I am18 years old. Currently, I am asked the same questions by my parents when I step out of the house as when I was14. The usual “where are you going, who are you with, when will you be home” questions. I am moving away in the fall for university and I know I will have complete and utter freedom, but I would like to experience a taste of it now, where I will have parents to go to if anything happens. However, I have talked to them calmly on the situation and am instantly shot down when I suggest having them not ask who I am with, or where I will be going (I have a cell). I loose my temper at their stubbornnessnand blow up, which is not helping my cause. They are reasonable with freedoms about dating, I am reluctant to test freedoms on drinking and drugs for fear of loosing what I have, and my cerfew is what I set it as, which is no problem. How can I approach them in a way where they will listen, and give real answers instead of ‘because I say so’ ones?

Answer #1

It is probably a habbit.
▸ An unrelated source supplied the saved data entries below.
Relaxed structures: GeBi3SbS7

Biaxial strain was applied to GeBi3SbS7 in the (0001) plane. Positive strain is tensile. The atoms and the rest of the lattice relaxed, so that the only stress is the imposed one.

GeBi3SbS7 (P3m1), relaxed in rev-vdW-DF2 (VASP):
{"group": "P3m1", "cell": {"a": 3.974, "c": 21.634}, "sites": [["Bi", "1b", "1/3", "2/3", 0.5858], ["Bi", "1b", "1/3", "2/3", 0.8452], ["Bi", "1c", "2/3", "1/3", 0.4112], ["Ge", "1a", 0, 0, 0.0032], ["S", "1a", 0, 0, 0.2209], ["S", "1a", 0, 0, 0.4984], ["S", "1a", 0, 0, 0.7765], ["S", "1b", "1/3", "2/3", 0.0726], ["S", "1b", "1/3", "2/3", 0.3424], ["S", "1c", "2/3", "1/3", 0.6545], ["S", "1c", "2/3", "1/3", 0.9333], ["Sb", "1c", "2/3", "1/3", 0.156]]}

GeBi3SbS7 (P3m1), -1% biaxial strain in the (0001) plane, relaxed in rev-vdW-DF2 (VASP):
{"group": "P3m1", "cell": {"a": 3.934, "c": 21.852}, "sites": [["Bi", "1b", "1/3", "2/3", 0.5857], ["Bi", "1b", "1/3", "2/3", 0.8454], ["Bi", "1c", "2/3", "1/3", 0.4114], ["Ge", "1a", 0, 0, 0.0031], ["S", "1a", 0, 0, 0.2209], ["S", "1a", 0, 0, 0.4985], ["S", "1a", 0, 0, 0.7765], ["S", "1b", "1/3", "2/3", 0.0725], ["S", "1b", "1/3", "2/3", 0.3424], ["S", "1c", "2/3", "1/3", 0.6546], ["S", "1c", "2/3", "1/3", 0.9334], ["Sb", "1c", "2/3", "1/3", 0.1557]]}

GeBi3SbS7 (P3m1), -2% biaxial strain in the (0001) plane, relaxed in rev-vdW-DF2 (VASP):
{"group": "P3m1", "cell": {"a": 3.894, "c": 22.068}, "sites": [["Bi", "1b", "1/3", "2/3", 0.5854], ["Bi", "1b", "1/3", "2/3", 0.8457], ["Bi", "1c", "2/3", "1/3", 0.4115], ["Ge", "1a", 0, 0, 0.0032], ["S", "1a", 0, 0, 0.2209], ["S", "1a", 0, 0, 0.4984], ["S", "1a", 0, 0, 0.7765], ["S", "1b", "1/3", "2/3", 0.0724], ["S", "1b", "1/3", "2/3", 0.3421], ["S", "1c", "2/3", "1/3", 0.6546], ["S", "1c", "2/3", "1/3", 0.9337], ["Sb", "1c", "2/3", "1/3", 0.1555]]}

GeBi3SbS7 (P3m1), -3% biaxial strain in the (0001) plane, relaxed in rev-vdW-DF2 (VASP):
{"group": "P3m1", "cell": {"a": 3.855, "c": 22.285}, "sites": [["Bi", "1b", "1/3", "2/3", 0.5853], ["Bi", "1b", "1/3", "2/3", 0.8459], ["Bi", "1c", "2/3", "1/3", 0.4116], ["Ge", "1a", 0, 0, 0.0032], ["S", "1a", 0, 0, 0.2208], ["S", "1a", 0, 0, 0.4984], ["S", "1a", 0, 0, 0.7765], ["S", "1b", "1/3", "2/3", 0.0723], ["S", "1b", "1/3", "2/3", 0.342], ["S", "1c", "2/3", "1/3", 0.6548], ["S", "1c", "2/3", "1/3", 0.9339], ["Sb", "1c", "2/3", "1/3", 0.1552]]}

GeBi3SbS7 (P3m1), -3% biaxial strain in the (0001) plane, other dimensions held, relaxed in rev-vdW-DF2 (VASP):
{"group": "P3m1", "cell": {"a": 3.855, "c": 21.633}, "sites": [["Bi", "1b", "1/3", "2/3", 0.5869], ["Bi", "1b", "1/3", "2/3", 0.8434], ["Bi", "1c", "2/3", "1/3", 0.41], ["Ge", "1a", 0, 0, 0.0033], ["S", "1a", 0, 0, 0.2248], ["S", "1a", 0, 0, 0.4984], ["S", "1a", 0, 0, 0.7723], ["S", "1b", "1/3", "2/3", 0.0733], ["S", "1b", "1/3", "2/3", 0.3387], ["S", "1c", "2/3", "1/3", 0.6581], ["S", "1c", "2/3", "1/3", 0.9329], ["Sb", "1c", "2/3", "1/3", 0.1577]]}
Relaxed structures: Si3C2

In Si3C2, a fraction x of the Si atoms was replaced by Ge. Every composition used one cell of 10 atoms with 6 of these sites, and the atoms and the lattice relaxed.

Si5GeC4 (Cm), unstable to distortion according to a learned potential, relaxed in PBE (GPAW):
{"group": "Cm", "cell": {"a": 17.538, "b": 3.162, "c": 4.767, "beta": 105.06}, "sites": [["C", "2a", 0.0166, 0.5, 0.2235], ["C", "2a", 0.0867, 0.5, 0.0833], ["C", "2a", 0.0991, 0, 0.9023], ["C", "2a", 0.2997, 0, 0.0328], ["Ge", "2a", 0.021, 0, 0.4916], ["Si", "2a", 0.1802, 0.5, 0.4021], ["Si", "2a", 0.1945, 0, 0.7685], ["Si", "2a", 0.2935, 0.5, 0.2446], ["Si", "2a", 0.4024, 0.5, 0.6278], ["Si", "2a", 0.4063, 0, 0.9735]]}

SiGe2C2 (Cm), unstable to distortion according to a learned potential, relaxed in PBE (GPAW):
{"group": "Cm", "cell": {"a": 17.894, "b": 3.379, "c": 4.822, "beta": 105.17}, "sites": [["C", "2a", 0.1998, 0.5, 0.9648], ["C", "2a", 0.4038, 0.5, 0.0971], ["C", "2a", 0.4146, 0, 0.9119], ["C", "2a", 0.48, 0, 0.7611], ["Ge", "2a", 0.0926, 0.5, 0.0426], ["Ge", "2a", 0.2066, 0, 0.7439], ["Ge", "2a", 0.3071, 0.5, 0.2497], ["Ge", "2a", 0.4784, 0.5, 0.5079], ["Si", "2a", 0.0943, 0, 0.3688], ["Si", "2a", 0.3228, 0, 0.6022]]}

Ge3C2 (Cm), relaxed in PBE (GPAW):
{"group": "Cm", "cell": {"a": 19.459, "b": 3.081, "c": 4.866, "beta": 103.86}, "sites": [["C", "2a", 0.2085, 0.5, 0.9954], ["C", "2a", 0.4086, 0.5, 0.1022], ["C", "2a", 0.4161, 0, 0.9265], ["C", "2a", 0.4719, 0, 0.7609], ["Ge", "2a", 0.0912, 0, 0.3999], ["Ge", "2a", 0.0916, 0.5, 0.9809], ["Ge", "2a", 0.2056, 0, 0.7452], ["Ge", "2a", 0.3113, 0.5, 0.2116], ["Ge", "2a", 0.3206, 0, 0.6201], ["Ge", "2a", 0.4746, 0.5, 0.5073]]}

Tell them that you have a friend and you may move in with them untill college. That normally works as they will make accomidations for you to stay at home.

Answer #2

Well, you’re 18 so technically you’re an adult. They can’t MAKE you answer them. But what I’ve always thought should be abided by is, “Their house, their rules.” So…yeah. But it’s only a couple more months till you leave, so it shouldn’t be too terrible, should it? If you tried talking to them already, I’m not really sure what all could be done…But good luck. :)

Answer #3

well you are 18 and the next time you start to talk to them and ask them for freedom tell them would they rather give you more freedom cause you are 18 or would they rather you lie to them cause they arent giving you enough freedom. and yes it is their house their rules but when I turned 16 I could do what I wanted cause my parents figured I was gonna be 18 in 2 years and was gonna do what I wanted to anyways so they would rather me do what I wanted to then so I wouldnt have hate toward them now that I am 18. I hope this helped probably not sorry

Answer #4

dont know if this will help, but I had the same problem, until I went to college… then they had no choice… (that and I threatened never to come home unless I got the freedom I wanted). Deal with it for a little while. And know that even if you are in college, those questions are still probably going to be there when you’re at home… not worrying about you will never happen…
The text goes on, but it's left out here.